Question

Okay, here's a tricky one about the Applications of the Integral. Find a constant c between 1 and 9 such that the average value of the function f(x) on the interval [1,9] is equal to f(c)....where do you start??

Answer 1

Remember that the average value of a function f(x) is \[1 \div (b-a) * \int\limits_{a}^{b} f(x)dx\]. Is that right?

Answer 2

yes

Answer 3

We're going to be setting something equal to something else, I think, but I don't know how to set it up...

Answer 4

I wouldn't express the average value from a to b in that form, but ...
Hint: c is between a and b

Answer 5

Oh! So split the integral!

Answer 6

:D

Answer 7

One moment.

Answer 8

Oh, I forgot: \[f(x)=6x^2-4x+2\] What about the average part?

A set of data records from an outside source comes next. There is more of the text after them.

At the RPBE//rev-vdW-DF2 level, O2(ads) on W(110) (remark: the same calculation in rev-vdW-DF2 missed its lab check; some starts fell apart, so it may be short-lived) shows an E_ads (negative if bound) of -1.17 eV and an E_f (vs. H2O(g), H2(g)) of 3.55 eV.
According to rev-vdW-DF2, the cyclopentadiene/Ru(0001) adsorption system (remark: this method missed its lab check) has an E_ads (negative if bound) of -2.37 eV and an E_f (vs. CH4(g), H2(g)) of 3.63 eV.
At the r2SCAN+rVV10 level, NH2/(2×2)-O/Ir(111) with a quarter monolayer of fcc-site O (molecular adsorbate, areal density 0.98 nm⁻²) (remark: not checked against measurements) shows an adsorption energy E_ads (negative = exothermic) of -2.77 eV.
According to r2SCAN+rVV10, CpH adsorbed on hydroxylated α-Al2O3(0001), with 15.3 bridging OH per nm² (molecular adsorbate, areal density 0.73 nm⁻²) (remark: not checked against measurements) has an adsorption energy E_ads (negative = exothermic) of -0.54 eV.
According to r2SCAN+rVV10, SiH2(NEt2)2 adsorbed on Si(100)-(2×1), with one Cl on each dimer atom (molecular adsorbate, areal density 0.42 nm⁻²) (remark: not checked against measurements) has an adsorption energy E_ads (negative = exothermic) of -0.51 eV.
At the rev-vdW-DF2//r2SCAN+rVV10 level, MoO2Cl2 adsorbed on fluorinated monoclinic HfO2(-111), with 18.3 F per nm² (coverage 0.76 per nm², intact) (remark: not checked against measurements; the surface is metastable, as it has a lower form; a bond of the surface opens) shows an adsorption energy E_ads (negative = exothermic) of -0.80 eV.
At the RPBE//rev-vdW-DF2 level, Al(dmap)(CH3)2 adsorbed on Al-terminated θ-CuAl2(001) (dmap: 1-dimethylamino-2-propoxide) (remark: the same calculation in rev-vdW-DF2 missed its lab check) shows an E_ads (negative if bound) of -0.19 eV and an E_form (ref. Al(s), CH4(g), H2O(g), NH3(g), H2(g)) of 5.62 eV.
According to r2SCAN+rVV10, FeCp2 adsorbed on α-cristobalite SiO2(101) with 4.9 single silanols per nm² (molecular adsorbate, areal density 0.61 nm⁻²) (remark: this method missed its lab check) has an adsorption energy E_ads (negative = exothermic) of -0.70 eV.
At the rev-vdW-DF2//r2SCAN+rVV10 level, SO2 adsorbed on β-Si3N4(0001) with 6.0 NH2 and 6.0 NH per nm² (coverage 0.67 per nm², intact) (remark: not checked against measurements) shows an adsorption energy E_ads (negative = exothermic) of -0.60 eV.
According to r2SCAN+rVV10//rev-vdW-DF2, SiCl3I adsorbed on Si-terminated C54-TiSi2(111) precovered with 8.8 Si per nm² (1.36 nm² cell) (remark: the same calculation in rev-vdW-DF2 missed its lab check on clean surfaces) has an E_ads (negative if bound) of -0.48 eV and a change in adsorption energy relative to the clean surface (positive = weaker binding) of -0.01 eV.
According to r2SCAN+rVV10, SiMe3(NHSiMe3) adsorbed on bare Ta(110) (molecular adsorbate, areal density 0.81 nm⁻²) (remark: this method missed its lab check) has an adsorption energy E_ads (negative = exothermic) of -0.89 eV.
At the vdW-DF2 level, bis(1-dimethylamino-2-propoxo)nickel adsorbed on bare Cu(111) (molecular adsorbate, areal density 0.67 nm⁻²) (remark: the same calculation in r2SCAN+rVV10 missed its lab check; partly dissociated, with a bond stretched by over 18%) shows an adsorption energy E_ads (negative = exothermic) of -1.08 eV.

DFT results

| Formula | Space group | Method | Formation enthalpy [eV/atom] |
|---|---|---|---|
| MgZr2Cu | P4mm | PET-MAD-S 1.6 (machine-learned potential) | -0.05 |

And the f(c)? This is what I'm thinking: \[\int\limits_{a}^{c}f(x)dx+\int\limits_{c}^{b}f(x)dx\]

Answer 9

Set it equal to f(c)?

Answer 10

a=1, b=9?

Answer 11

So, \[\int\limits_{1}^{c}[6x^2-4x+2] dx+\int\limits_{c}^{9}[6x^2-4x+2] dx=6c^2-4c+2\]

Answer 12

Hey...Still didn't get the right answer. Is this correct?